▶ **Assigned task**: Produce an exact copy of the lines below, starting at the first and ending with the line containing "HSEsol, doubtful: it".
Recorded data: Begin
crystal, space group, case, functional, remark, result, experiment
CuAu-type GaInP2, -, "+2.4% biaxial strain parallel to (001), zero out-of-plane strain", GGA-PBEsol, -, hole effective mass mh* harmonically averaged over directions 0.130 m_e; strain energy 12.38 meV/atom; average in-plane stress (tensile positive) 3.572 GPa, -
Cr3Ir, Pm-3n, at 15 GPa, r²SCAN, -, DOS within ~0.2 eV of EF 1.339 states/eV per atom, -
GaAl2Fe9, C2/m, "ordered, space group C2/m", HSEsol, doubtful: it includes the strain energy of another functional's geometry, ΔE vs. Immm order -1.092 meV/atom, -
2H-zinc sulphide, -, +3.6% [1-100]/[11-20] shear strain, r²SCAN, -, CBM effective mass 0.20 m_e, unstrained ZnS (P63mc): electron mass = 0.28 m_e (experimental value quoted from Madelung's 1992 compilation)
C4H6, C2/m, "-2.25% biaxial strain parallel to (001), zero out-of-plane strain", r2SCAN+D3(BJ), doubtful, hole effective mass mh* harmonically averaged over directions 1.196 m_e, -
CrZr2HfC4, C2/m, -, HSE, -, volume 11.9 Å^3/atom, -
Nb3Si, I-4, -, HSE, -, theoretical bandgap energy 0.00 eV, "Nb3Si (A15, Pm-3n): band gap = 0 eV (a metal, no gap)"
rhombohedral KO3I, -, -, r²SCAN, doubtful, theoretical Eg (direct) 2.876 eV, "KO3I (P1): optical gap = 4.02 eV (single crystal, 298 K, optical absorption edge)"
Ti2NbSiC4, P3m1, -, MACE-MPA-0 (machine-learned potential), -, second-order elastic constant C44 45.59 GPa; νH 0.350; longitudinal sound speed in the polycrystalline material 7.202 km s⁻¹; polycrystalline transverse sound velocity 3.460 km s⁻¹; θD from the mean sound velocity 494.3 K, -
Au3Ge, Pmmn, -, r²SCAN, -, volume 17.8 Å^3/atom, -
Zn2MgF6, P-31m, -, HSE06+BSE, -, Eb^exc of the direct-exciton ground state 1.875 eV; lowest dipole-allowed exciton energy 5.790 eV; refractive index at 589 nm including excitonic effects 1.501, -
Zn9Mn3Y, C2/m, -, HSE, not the ground state; doubtful: it includes the strain energy of another functional's geometry, formation energy per atom -0.04 eV atom⁻¹, -
SiBr4, I-43m, -, HSE06+D3, -, density 2.659 g/cm³; nearest-neighbor distance averaged over all atoms 2.189 Å; minimum distance from Si to its nearest neighbors 2.189 Å; distance from Si to its farthest first-shell neighbor 2.189 Å, "SiBr4 (cubic, Pa-3): density = 3.292 g/cm³ (194 K)"
HgZnCu4Ge2S2Se6, Cm, -, SevenNet-l3i5+D3(BJ) (machine-learned potential), -, formation energy per atom -0.30 eV atom⁻¹, -
Sn2Cd4STe5, P3m1, -, HSE, -, DOS within ~0.4 eV of EF 0.107 states/eV per atom, -
Ag2Pd5Te, I4mm, -1.2% strain applied along the [001] axis, DFT-LDA, -, theoretical bandgap energy 0.00 eV, -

Q: What does r2SCAN give for silver antimony diselenide (AgSbSe<sub>2</sub>) (space group P4/mmm) (+0.75% uniaxial strain along [110])?
A: The volume is 23.6 Å³/atom.

Task: estimate the LDA result for ditantalum pentoxide (Ta<sub>2</sub>O<sub>5</sub>) (space group Cmmm) (-0.8% biaxial strain in the (001) plane).
Answer: longest distance from O to its first shell of neighbours 2.161 Å and strain normal to the (001) plane 0.094 %

Task: estimate the PBE0 result for SnGeO4 (space group F-43m) (on the lattice of TiGeO4).
Answer: calculated smallest direct gap 5.178 eV

Task: estimate the MACE-MPA-0 (machine-learned potential) result for α-gallium sesquioxide (+0.8% biaxial strain in the (0001) plane).
Answer: energy relative to the unstrained cell 1.629 meV/atom and mean in-plane stress, positive in tension 3.242 GPa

Computed values

Compound; Symmetry; System; Theory; Remark; Result; measured
Rb3In2Sb3; Cmcm; -; r2SCAN+rVV10; -; "shear modulus G 13 GPa; elastic modulus 32 GPa"; -
Be2Ge2As3P; C2; (110)-oriented surface; r2SCAN meta-GGA; -; surface energy per unit area 1.0 J/m^2; -
h-Fe3O4; Cmcm; -; r2SCAN+U; -; magnetic moment per atom 0.0 μB/atom; Fe3O4 (Fd-3m): saturation moment per atom 0.6 μB (0 K)
Fe5Ga3Ge2; P4/mmm; (101)-oriented surface; r2SCAN meta-GGA; perhaps lowered by a distortion; surface energy per unit area 1.0 J/m^2; -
Recorded data: End
▶ **Exercise output**:
crystal, space group, case, functional, remark, result, experiment
CuAu-type GaInP2, -, "+2.4% biaxial strain parallel to (001), zero out-of-plane strain", GGA-PBEsol, -, hole effective mass mh* harmonically averaged over directions 0.130 m_e; strain energy 12.38 meV/atom; average in-plane stress (tensile positive) 3.572 GPa, -
Cr3Ir, Pm-3n, at 15 GPa, r²SCAN, -, DOS within ~0.2 eV of EF 1.339 states/eV per atom, -
GaAl2Fe9, C2/m, "ordered, space group C2/m", HSEsol, doubtful: it includes the strain energy of another functional's geometry, ΔE vs. Immm order -1.092 meV/atom, -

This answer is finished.